Selected by the Chiefs in the third round of the 2013 draft, Kelce began to make his mark in his sophomore campaign, recording 67 catches for 862 yards and five scores. He followed that up with a similarly productive 2015 season, which culminated in his first Pro Bowl appearance. KC rewarded him with a five-year, $46MM extension that today’s deal builds on, and that’s when Kelce really took off.

He has recorded four consecutive seasons with over 1,000 receiving yards, the first tight end to ever accomplish that feat, and he has earned two First Team All-Pro nods during that time.

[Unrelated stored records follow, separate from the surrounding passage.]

Relaxed surfaces of NbMn2 (P63/mmc)

Miller indices refer to the conventional cell with roughly a = 4.9 Å, c = 8.0 Å. A slab's termination, or an adsorbate's site, needn't be the most stable one. Unless it was free, the lattice is the bulk crystal's, which may come from another functional.

A (10-10) slab (32 Mn and 16 Nb atoms), relaxed in r2SCAN:
48
Lattice="5.0903 0 0 0 8.0464 0 0 0 30.6476" pbc="T T F"
Mn 0 6.035 7.265
Nb 2.545 4.648 7.71
Nb 2.545 7.422 7.71
Mn 1.309 2.012 8.003
Mn 3.781 2.012 8.003
Mn 0 4.031 8.878
Mn 0 8.038 8.878
Mn 1.271 6.035 9.683
Mn 3.82 6.035 9.683
Nb 2.545 0.549 10.221
Nb 2.545 3.474 10.221
Mn 0 2.012 10.314
Mn 2.545 6.035 11.697
Nb 0 4.574 11.831
Nb 0 7.496 11.831
Mn 1.261 2.012 12.38
Mn 3.829 2.012 12.38
Mn 2.545 4.025 13.172
Mn 2.545 8.044 13.172
Mn 1.261 6.035 13.963
Mn 3.83 6.035 13.963
Nb 0 0.555 14.517
Nb 0 3.468 14.517
Mn 2.545 2.012 14.65
Mn 0 6.035 15.998
Nb 2.545 4.578 16.131
Nb 2.545 7.492 16.131
Mn 1.284 2.012 16.685
Mn 3.806 2.012 16.685
Mn 0 0.002 17.476
Mn 0 4.021 17.476
Mn 1.284 6.035 18.268
Mn 3.806 6.035 18.268
Nb 2.545 0.551 18.817
Nb 2.545 3.472 18.817
Mn 0 2.012 18.951
Mn 2.545 6.035 20.334
Nb 0 4.572 20.427
Nb 0 7.497 20.427
Mn 1.275 2.012 20.964
Mn 3.816 2.012 20.964
Mn 2.545 0.008 21.769
Mn 2.545 4.015 21.769
Mn 1.236 6.035 22.645
Mn 3.854 6.035 22.645
Nb 0 0.624 22.937
Nb 0 3.399 22.937
Mn 2.545 2.012 23.383

A (0001) slab (32 Mn and 16 Nb atoms), relaxed in r2SCAN with the first 16 atoms held:
48
Lattice="5.0903 0 0 0 8.5993 0 0 0 29.4166" pbc="T T F"
Nb 0 2.949 12.869
Nb 2.545 7.248 12.869
Mn 0 0 13.425
Mn 2.545 4.3 13.425
Nb 2.545 1.351 13.98
Nb 0 5.651 13.98
Mn 0 1.484 15.436
Mn 1.261 3.521 15.436
Mn 3.83 3.521 15.436
Mn 2.545 5.784 15.436
Mn 1.284 7.82 15.436
Mn 3.806 7.82 15.436
Nb 2.545 1.351 16.893
Nb 0 5.651 16.893
Mn 0 0 17.448
Mn 2.545 4.3 17.448
Mn 0 1.422 7.406
Mn 1.291 3.525 7.401
Mn 3.799 3.525 7.401
Mn 2.545 5.722 7.406
Mn 1.254 7.824 7.401
Mn 3.836 7.824 7.401
Nb 2.545 1.332 8.797
Nb 0 5.632 8.797
Mn 0 0 9.441
Mn 2.545 4.3 9.441
Nb 0 2.966 9.947
Nb 2.545 7.265 9.947
Mn 1.286 0.789 11.407
Mn 3.804 0.789 11.407
Mn 2.545 2.817 11.411
Mn 1.259 5.088 11.407
Mn 3.831 5.088 11.407
Mn 0 7.117 11.411
Nb 0 2.944 18.01
Nb 2.545 7.243 18.01
Mn 1.289 0.828 19.389
Mn 3.801 0.828 19.389
Mn 1.256 5.128 19.389
Mn 3.834 5.128 19.389
Mn 2.545 2.857 19.576
Mn 0 7.157 19.576
Nb 0 3.117 20.874
Nb 2.545 7.417 20.874
Mn 0 0.301 21.581
Mn 2.545 4.6 21.581
Nb 2.545 1.552 21.811
Nb 0 5.852 21.811

A (10-11) slab (48 Mn and 24 Nb atoms), relaxed in r2SCAN with the first 24 atoms held:
72
Lattice="9.5213 0 0 2.7213 9.6153 0 0 0 25.6255" pbc="T T F"
Mn 7.826 0.266 11.237
Mn 9.187 5.074 11.237
Nb 2.509 4.425 11.256
Nb 3.869 9.233 11.256
Mn 5.439 0.959 11.595
Mn 6.8 5.766 11.595
Nb 9.731 2.3 11.934
Nb 11.091 7.107 11.934
Mn 3.053 1.651 11.952
Mn 4.413 6.458 11.952
Nb 4.97 3.729 12.648
Nb 6.331 8.536 12.648
Mn 7.139 1.805 13.221
Mn 7.813 4.103 13.179
Mn 8.5 6.613 13.221
Mn 9.174 8.91 13.179
Mn 10.2 4.804 13.518
Mn 11.561 9.612 13.518
Mn 2.379 2.995 13.816
Mn 3.739 7.803 13.816
Mn 1.705 0.698 13.858
Mn 3.065 5.505 13.858
Nb 4.548 1.072 14.388
Nb 5.909 5.879 14.388
Mn 1.242 2.137 7.286
Mn 2.603 6.945 7.286
Nb 3.915 1.592 7.624
Nb 5.276 6.4 7.624
Mn 8.139 2.876 7.738
Mn 9.499 7.684 7.738
Mn 5.761 3.603 7.976
Mn 7.122 8.411 7.976
Nb 2.993 4.211 8.196
Nb 4.354 9.018 8.196
Nb 6.257 0.843 8.882
Nb 7.618 5.65 8.882
Mn 9.182 1.203 9.279
Mn 9.888 3.712 9.341
Mn 10.543 6.011 9.279
Mn 11.249 8.519 9.341
Mn 2.037 1.918 9.721
Mn 3.398 6.726 9.721
Mn 3.739 0.111 10.001
Mn 4.438 2.636 10.036
Mn 5.1 4.919 10.001
Mn 5.799 7.444 10.036
Nb 7.24 3 10.542
Nb 8.601 7.808 10.542
Nb 9.324 2.507 15.071
Mn 6.451 3.151 15.11
Nb 10.685 7.315 15.071
Mn 7.812 7.958 15.11
Mn 4.087 3.809 15.364
Mn 5.447 8.617 15.364
Nb 7.032 0.371 15.791
Mn 1.712 4.535 15.808
Nb 8.393 5.178 15.791
Mn 3.073 9.343 15.808
Nb 2.231 1.788 16.442
Nb 3.592 6.595 16.442
Mn 5.013 2.186 17.075
Mn 5.652 4.725 17.08
Mn 6.373 6.993 17.075
Mn 7.012 9.532 17.08
Mn 7.481 2.891 17.338
Mn 8.842 7.698 17.338
Mn 9.18 1.096 17.66
Mn 10.54 5.904 17.66
Mn 9.927 3.531 17.782
Mn 11.288 8.339 17.782
Nb 3.145 3.988 17.953
Nb 4.505 8.795 17.953

A (11-20) slab (48 Mn and 24 Nb atoms), relaxed in r2SCAN:
72
Lattice="8.0464 0 0 0 8.5993 0 0 0 30.027" pbc="T T F"
Mn 2.012 3.796 7.21
Mn 6.035 4.804 7.21
Mn 0 0 8.624
Mn 4.023 0 8.624
Mn 2.012 1.559 8.611
Mn 6.035 7.041 8.611
Nb 4.547 3.014 8.82
Nb 7.523 3.014 8.82
Nb 0.523 5.585 8.82
Nb 3.5 5.585 8.82
Mn 6.035 0.797 9.86
Mn 2.012 3.529 9.899
Mn 6.035 5.07 9.899
Mn 2.012 7.802 9.86
Nb 0.55 1.374 11.196
Nb 3.474 1.374 11.196
Mn 6.035 2.829 11.242
Mn 2.012 5.77 11.242
Nb 4.573 7.225 11.196
Nb 7.497 7.225 11.196
Mn 0 4.3 11.254
Mn 4.023 4.3 11.254
Mn 6.035 0.775 12.425
Mn 2.012 7.825 12.425
Mn 2.012 3.511 12.488
Mn 6.035 5.089 12.488
Mn 0 0 13.726
Mn 4.023 0 13.726
Mn 2.012 1.479 13.73
Nb 4.578 2.947 13.75
Nb 7.491 2.947 13.75
Nb 0.555 5.653 13.75
Nb 3.468 5.653 13.75
Mn 6.035 7.12 13.73
Mn 6.035 0.777 15.015
Mn 2.012 3.522 15.012
Mn 6.035 5.077 15.012
Mn 2.012 7.822 15.015
Nb 0.555 1.353 16.277
Nb 3.468 1.353 16.277
Mn 6.035 2.821 16.297
Mn 0 4.3 16.301
Mn 4.023 4.3 16.301
Mn 2.012 5.779 16.297
Nb 4.578 7.246 16.277
Nb 7.491 7.246 16.277
Mn 6.035 0.789 17.539
Mn 2.012 7.81 17.539
Mn 2.012 3.525 17.602
Mn 6.035 5.074 17.602
Mn 0 0 18.772
Mn 4.023 0 18.772
Mn 2.012 1.471 18.785
Nb 4.573 2.925 18.83
Nb 7.497 2.925 18.83
Nb 0.55 5.674 18.83
Nb 3.474 5.674 18.83
Mn 6.035 7.129 18.785
Mn 6.035 0.771 20.128
Mn 2.012 7.829 20.128
Mn 2.012 3.503 20.167
Mn 6.035 5.097 20.167
Nb 0.523 1.285 21.206
Nb 3.5 1.285 21.206
Nb 4.546 7.314 21.206
Nb 7.523 7.314 21.206
Mn 6.035 2.741 21.416
Mn 0 4.3 21.403
Mn 4.023 4.3 21.403
Mn 2.012 5.858 21.416
Mn 6.035 0.503 22.817
Mn 2.012 8.096 22.817

A (10-12) slab (32 Mn and 16 Nb atoms), relaxed in r2SCAN:
48
Lattice="5.0903 0 0 0 11.7768 0 0 0 26.2502" pbc="T T F"
Mn 1.284 0.447 7.68
Mn 3.807 0.447 7.68
Nb 0 2.93 7.744
Mn 0 5.889 8.075
Nb 2.545 9.532 8.481
Mn 0 8.221 8.733
Mn 2.545 2.243 8.843
Mn 0 10.719 9.147
Nb 2.545 6.846 9.319
Mn 1.278 4.331 9.561
Mn 3.813 4.331 9.561
Nb 0 1.703 10.079
Nb 2.545 11.565 10.324
Mn 1.28 9.05 10.763
Mn 3.81 9.05 10.763
Nb 0 6.447 11.11
Mn 2.545 2.693 11.219
Mn 2.545 5.099 11.668
Mn 0 10.98 11.68
Nb 0 3.761 12.139
Mn 2.545 7.554 12.099
Mn 1.289 1.17 12.599
Mn 3.801 1.17 12.599
Nb 2.545 10.393 12.98
Nb 0 8.458 13.271
Mn 1.256 5.905 13.651
Mn 3.834 5.905 13.651
Nb 2.545 3.314 14.111
Mn 0 11.298 14.152
Mn 0 1.976 14.582
Mn 2.545 7.871 14.571
Mn 0 4.382 15.031
Nb 2.545 0.628 15.14
Mn 1.265 9.801 15.487
Mn 3.825 9.801 15.487
Nb 0 7.286 15.927
Nb 2.545 5.371 16.172
Mn 1.267 2.743 16.689
Mn 3.823 2.743 16.689
Nb 0 0.229 16.931
Mn 2.545 8.132 17.104
Mn 0 4.831 17.408
Mn 2.545 10.631 17.517
Nb 0 9.318 17.768
Mn 2.545 1.186 18.176
Nb 2.545 4.143 18.506
Mn 1.262 6.627 18.57
Mn 3.829 6.627 18.57

A (11-22) slab (48 Mn and 24 Nb atoms), relaxed in r2SCAN with the first 24 atoms held:
72
Lattice="8.5993 0 0 0 9.5213 0 0 0 26.9067" pbc="T T F"
Nb 1.351 3.873 11.692
Nb 2.949 8.633 11.692
Mn 0.779 1.029 11.999
Mn 5.079 1.017 11.979
Mn 4.3 3.403 11.989
Mn 3.521 5.79 11.999
Mn 7.82 5.777 11.979
Mn 0 8.164 11.989
Nb 7.248 2.934 12.286
Nb 5.651 7.695 12.286
Mn 2.815 1.703 13.064
Mn 1.484 6.464 13.064
Nb 7.248 0.473 13.843
Nb 5.651 5.233 13.843
Mn 4.3 0.003 14.14
Mn 0.779 2.377 14.129
Mn 5.079 2.39 14.15
Mn 0 4.764 14.14
Mn 3.521 7.138 14.129
Mn 7.82 7.151 14.15
Nb 2.949 4.295 14.436
Nb 1.351 9.055 14.436
Mn 7.115 3.064 15.215
Mn 5.784 7.825 15.215
Mn 3.662 3.108 7.543
Mn 0.637 7.869 7.544
Nb 1.323 1.147 7.614
Mn 7.577 2.917 7.555
Nb 2.977 5.908 7.614
Mn 5.322 7.677 7.555
Mn 4.397 0.699 7.679
Mn 8.502 5.459 7.679
Nb 7.325 0.267 8.161
Nb 5.574 5.027 8.161
Mn 1.457 3.66 8.685
Mn 2.843 8.42 8.685
Nb 5.662 2.523 9.597
Nb 7.237 7.284 9.597
Mn 3.492 4.398 9.829
Mn 7.815 4.406 9.824
Mn 0.808 9.159 9.829
Mn 5.084 9.166 9.824
Mn 8.583 2.074 9.897
Mn 4.316 6.834 9.897
Nb 2.925 1.578 10.091
Nb 1.374 6.339 10.091
Mn 7.126 0.342 10.938
Mn 5.773 5.103 10.938
Nb 2.925 1.832 16.008
Nb 1.375 6.593 16.008
Mn 8.585 1.36 16.232
Mn 4.313 6.121 16.232
Mn 0.781 3.766 16.296
Mn 5.084 3.765 16.29
Mn 3.518 8.527 16.296
Mn 7.815 8.525 16.29
Nb 5.667 0.891 16.589
Nb 7.231 5.652 16.589
Mn 2.827 4.458 17.368
Mn 1.472 9.219 17.369
Nb 7.324 3.201 18.077
Nb 5.574 7.962 18.077
Mn 4.32 2.719 18.431
Mn 8.579 7.479 18.431
Mn 3.514 0.33 18.531
Mn 7.84 0.453 18.478
Nb 1.307 2.256 18.537
Mn 0.785 5.09 18.531
Mn 5.058 5.214 18.478
Nb 2.992 7.017 18.537
Mn 5.799 1.019 19.682
Mn 7.099 5.779 19.681

A (21-30) slab (64 Mn and 32 Nb atoms), relaxed in r2SCAN:
96
Lattice="8.0464 0 0 0 13.3263 0 0 0 27.497" pbc="T T F"
Mn 2.012 4.443 7.377
Mn 6.035 10.122 7.574
Mn 6.035 3.604 7.652
Nb 0.721 11.36 7.714
Nb 3.303 11.36 7.714
Mn 0.013 8.535 7.976
Mn 4.01 8.535 7.976
Mn 2.012 0.656 8.07
Mn 2.012 6.984 8.13
Mn 6.035 12.401 8.391
Nb 4.532 5.694 8.77
Nb 7.537 5.694 8.77
Mn 2.012 9.473 9.103
Nb 0.547 2.897 9.198
Nb 3.476 2.897 9.198
Mn 6.035 8.093 9.323
Mn 6.035 1.549 9.455
Mn 0.018 0.029 9.648
Mn 4.006 0.029 9.648
Mn 2.012 5.173 9.889
Mn 2.012 11.925 9.972
Mn 6.035 3.762 10.199
Nb 4.529 10.523 10.179
Nb 7.54 10.523 10.179
Nb 0.551 7.487 10.676
Nb 3.472 7.487 10.676
Mn 2.012 1.004 10.761
Mn 6.035 12.825 11.012
Mn 6.035 6.189 11.06
Mn 4.026 4.703 11.346
Mn 8.044 4.703 11.346
Mn 2.012 9.905 11.467
Mn 2.012 3.262 11.588
Mn 6.035 8.481 11.731
Nb 4.571 1.902 11.92
Nb 7.499 1.902 11.92
Nb 0.555 12.266 12.321
Nb 3.468 12.266 12.321
Mn 2.012 5.676 12.423
Mn 6.035 4.235 12.735
Mn 6.035 10.92 12.653
Mn 4.025 9.449 12.896
Mn 8.044 9.449 12.896
Mn 2.012 7.966 13.14
Mn 2.012 1.308 13.171
Mn 6.035 13.186 13.436
Nb 4.581 6.622 13.508
Nb 7.489 6.622 13.508
Nb 0.558 3.646 13.989
Nb 3.465 3.646 13.989
Mn 2.012 10.408 14.061
Mn 6.035 8.96 14.326
Mn 6.035 2.302 14.357
Mn 0.002 0.819 14.601
Mn 4.021 0.819 14.601
Mn 2.012 6.033 14.762
Mn 2.012 12.674 14.844
Mn 6.035 4.592 15.074
Nb 4.579 11.328 15.176
Nb 7.491 11.328 15.176
Nb 0.548 8.366 15.577
Nb 3.476 8.366 15.577
Mn 2.012 1.787 15.766
Mn 6.035 7.006 15.909
Mn 6.035 0.363 16.03
Mn 0.003 5.565 16.151
Mn 4.02 5.565 16.151
Mn 2.012 4.079 16.436
Mn 2.012 10.769 16.485
Mn 6.035 9.264 16.736
Nb 4.574 2.781 16.821
Nb 7.495 2.781 16.821
Mn 2.012 6.505 17.298
Nb 0.506 13.071 17.318
Nb 3.517 13.071 17.318
Mn 6.035 11.669 17.525
Mn 6.035 5.095 17.608
Mn 4.041 10.239 17.848
Mn 8.029 10.239 17.848
Mn 2.012 8.719 18.042
Mn 2.012 2.175 18.173
Nb 4.57 7.371 18.299
Nb 7.5 7.371 18.299
Mn 6.035 0.795 18.394
Nb 0.509 4.574 18.727
Nb 3.514 4.574 18.727
Mn 2.012 11.193 19.106
Mn 6.035 3.284 19.367
Mn 6.035 9.612 19.427
Mn 4.036 1.733 19.521
Mn 8.033 1.733 19.521
Mn 2.012 6.663 19.845
Nb 4.744 12.235 19.783
Nb 7.326 12.235 19.783
Mn 2.012 0.146 19.922
Mn 6.035 5.824 20.12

He and Mahomes have been nothing short of dominant, and with Kelce creating mismatches down the seams and over the middle, speed merchants like wide receiver Tyreek Hill have had even more room to run.

Though the Chiefs suffered a difficult loss in the AFC Championship Game following the 2018 season, they won it all last year, with Kelce catching 19 balls for 207 yards and four TDs in the team’s three-game postseason jaunt through the Super Bowl. If they go back-to-back in 2020, as many are predicting, Kelce will be a big reason why.

The Cincinnati product did not quite match Kittle’s $15MM AAV, but he is also four years older than Kittle, is not called upon to block as much, and has already earned a boatload of money in his playing career. At this point, he is just trying to add more to his Hall of Fame resume, and he is in a great spot to do just that.